Costs are firmly controlled in terms of playing staff, however individual owner-operator groups have a fairly free reign when it comes to other aspects of their team business. Soccer specific stadiums when constructed are seldom paid for by the owners, LIVESTRONG Sporting Park cost our ownership group here in Kansas City something in the region of $50m with the remaining approximate $150m tab being paid by sales taxes generated in and around the stadium and the Legends complex. As we have seen appropriate venues in good locations that are properly marketed and feature a product on the field will draw in crowds, and it is through high attendance and leveraging facilities like LIVESTRONG to host exhibition games, concerts, corporate sponsorship and through the sales of merchandise and concessions that the owners ultimately can make money. The stadium is not owned or operated by MLS, but Sporting Club.
The owners of Sporting Kansas City, if they play their cards right should start bringing in revenue from their journey into MLS now that LIVESTRONG Sporting Park is open however it is worth remembering that during the prior years of their journey from Arrowhead to LIVESTRONG via Community America Ballpark they were unlikely have done so.
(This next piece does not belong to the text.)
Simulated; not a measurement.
{"formula": "TbRu4P12", "space_group": "Im-3", "property": "plasma frequency and Fermi velocity", "method": {"name": "r²SCAN", "program": "Our DFT code and BoltzTraP2 26.3.1", "known_error": "In our tests on 28 metals, its plasma frequencies missed the measured ones by 13% in the median and were mostly too high, most of all in the magnets Fe and FeSn, at 1.7 and 2.6 times the measured."}, "notes": ["BoltzTraP2 interpolated the bands from 57 irreducible k-points. The sums over the Fermi surface are at 300 K, without spin–orbit coupling. The plasma frequency is Drude's, unscreened. All electrons are taken to have one mean free path λ, which isn't calculated. Correlations that make electrons heavier are left out.", "The remaining notes are on the crystal's structure and ground state.", "Tb is calculated as trivalent, with its 4f electrons held in the core, so their moment and levels are left out. Its PAW file is pslibrary's, regenerated with an added f projector that was set by agreement with VASP."], "structure": {"cell": {"a": 8.051}, "sites": [["Tb", "2a", 0, 0, 0], ["Ru", "8c", 0.25, 0.25, 0.25], ["P", "24g", 0, 0.1427, 0.357]], "relaxed_in": "r²SCAN", "starting_structure": "a calculated one from the Materials Project"}, "values": {"plasma_frequency_eV": 1.61, "rms_fermi_velocity_1e5_m_per_s": 2.32, "resistivity_times_mean_free_path_1e-16_ohm_m2": 51.9}, "ground_state": {"method": "r²SCAN", "program": "our DFT code", "energy_above_hull_meV_per_atom": 42, "magnetic_order_without_4f_moments": "none"}, "notes_on_the_results": {"notes": ["On their own k-mesh, these sums have 0.28 states per eV and atom at the Fermi level."]}, "run_times": {"this_property": ["Our DFT code, r²SCAN single point with band energies (17 atoms, 6×6×6 k-mesh, bands at 23 k-points): 14 s on 4 vCPUs (AMD EPYC).", "Our DFT code, r²SCAN single point with band energies, 2 runs (17 atoms, 6×6×6 k-mesh): 10 s (bands at 57 k-points) and 21 s (bands at 320 k-points) on 16 vCPUs (AMD EPYC).", "BoltzTraP2, band interpolation and Boltzmann transport, 2 runs (17 atoms, 4 bands): 3 s (57 irreducible k-points) and 4 s (23 irreducible k-points) on 4 vCPUs (AMD EPYC).", "Together these used 9.7 vCPU-minutes."]}}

As more stadiums come online, as more television revenue is untapped and as soccer grows in the USA the single entity structure may eventually go away, but for the foreseeable future it is here to remain and it is fundamental to understanding how almost everything works in MLS.
For example, we currently have a playoff system that includes ten teams. While many fans have complained that having more than half the league play in the system cheapens it, the reality is that when teams are out of contention do not sell a lot of tickets. When a large percentage of ticket sales are kicked back to the league, and the owners are all essentially shareholders you can understand how a compromise between quality and quantity comes about.
The single entity affects everything from who manufactures the team kits, to the font that is used on the back of shirts, and even sponsor logos on the front of them have a mandated minimum sponsorship amount and involve a hefty kickback to MLS. At times it all seems a little like the Cosa Nostra have setup a structure to win territories and supply the Don and his allies with bundles of cash, however the reality is the MLS lost $350m in first 8 seasons and is only know starting to approach overall profitability. In the mean time the various owners have had to foot the bill.
The future is certainly looking bright, but it will be a long long time before the ultra-rich Arabs turn up and are able to assemble a world beater, if ever. The single entity structure will likely be here for as long as MLS is, accepting this fact and learning to think of all MLS teams being partners in one enterprise will help you understand MLS forevermore.